The fact that Philadelphia politicians are resisting the rhetoric of the "defund" movement in many ways reflects how Democrats nationally have shifted the way they speak about law enforcement funding since 2020, when the Minneapolis police killing of George Floyd prompted many to rethink the size of police forces.
Across the country, Democrats running in last year's midterm election backed proposals to provide more resources to police amid soaring gun violence and attacks from Republicans portraying the party as soft on crime.
The candidates seeking the Democratic nomination for Philadelphia mayor now must balance showing that they are responsive to historic levels of community violence while still being committed to police accountability reforms that much of the party supports.
A recent poll shows the way they're talking about staffing is largely in step with Philadelphia residents.
About two-thirds of Philadelphians believe that the city does not have enough police officers, according to a Lenfest Institute for Journalism/SSRS poll released this week. Just 5% of all respondents said the city has too many police.
But the poll showed attitudes are nuanced. While most people agree that combating crime should be a top priority for the next mayor, only about half said that increasing police funding is a key way to do so.
Of nine crime-fighting strategies presented to respondents, "increasing funding to the police" was the least popular option. The most popular measures that people said the city should prioritize were: increasing access to mental health and drug treatment services, improving relationships between police and local communities, and increasing funding for schools.
The candidates' pitches on police staffing and funding are largely aligned, but they differ in style.
Parker said during a recent forum that the "loud narrative" to reduce police funding "was not in tandem with the people of our great city." Domb said clearly: "I would fund the police."
Both have taken a tough-on-crime approach in campaign messaging and advertisements, with Parker decrying "lawlessness" in the city and Domb funding television commercials that blast recent headlines about shootings. Both have said they would focus on increasing the number of police walking or biking in neighborhoods.

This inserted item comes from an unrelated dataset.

Simulation summary

According to r²SCAN, P_Hf in monoclinic HfO2 (No. 14) (total spin moment of 0 μB in the +1 charge state and 1 μB in the 0 charge state, with a metastable structure in the +1 charge state) (remark: one charge is never the lowest (negative U); from an extrapolated curve; such values missed their lab check) has an E(q = 0, R_eq of q = +1) − E(q = 0, R_eq of q = 0) of 3.29 eV.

Gym has emphasized that law enforcement is part of a larger public safety plan that includes other supports, like housing, mental health services, and infrastructure. She said during a recent forum that "now is the time to stabilize police funding. It is not the time to cut."
In 2020, Gym shared a post on Twitter about Minneapolis Council members committing to disbanding their city's police department and imagining a "police-free future." Gym wrote that the Council members there showed "how transformative change can happen."
But she didn't propose doing the same in Philadelphia. She joined the majority of her colleagues — including current mayoral candidates Parker, Domb, Derek Green, and Maria Quiñones Sánchez — in voting to cancel the proposed funding increase. Gym said at the time that she was concerned about a bump in the police budget, especially because it came alongside planned cuts to affordable housing investments and police oversight.
Mayoral candidate Jeff Brown, a grocer who has never before run for public office, has been critical of his rivals' police funding vote in 2020, saying during a conversation with voters earlier this year: "As far as I'm concerned, every one of them voted to defund the police when we knew we had a violence problem."
Brown says the department does not need additional funding but does need "better management."
Similarly, former City Controller Rebecca Rhynhart, who audited the Police Department and is now running for mayor, wrote last year in The Inquirer: "Philly needs more police, but not a bigger budget."
Since the $19 million increase was canceled in 2020, the Police Department's budget has grown by more than $75 million, and it is likely to increase more. This month, Mayor Jim Kenney unveiled his final budget proposal, which includes a $55 million police budget increase, bringing the department's total allocation to $855 million.
Current Council members have signaled that they are likely to back the proposal because the increase is largely to cover contractually obligated labor costs and technological upgrades.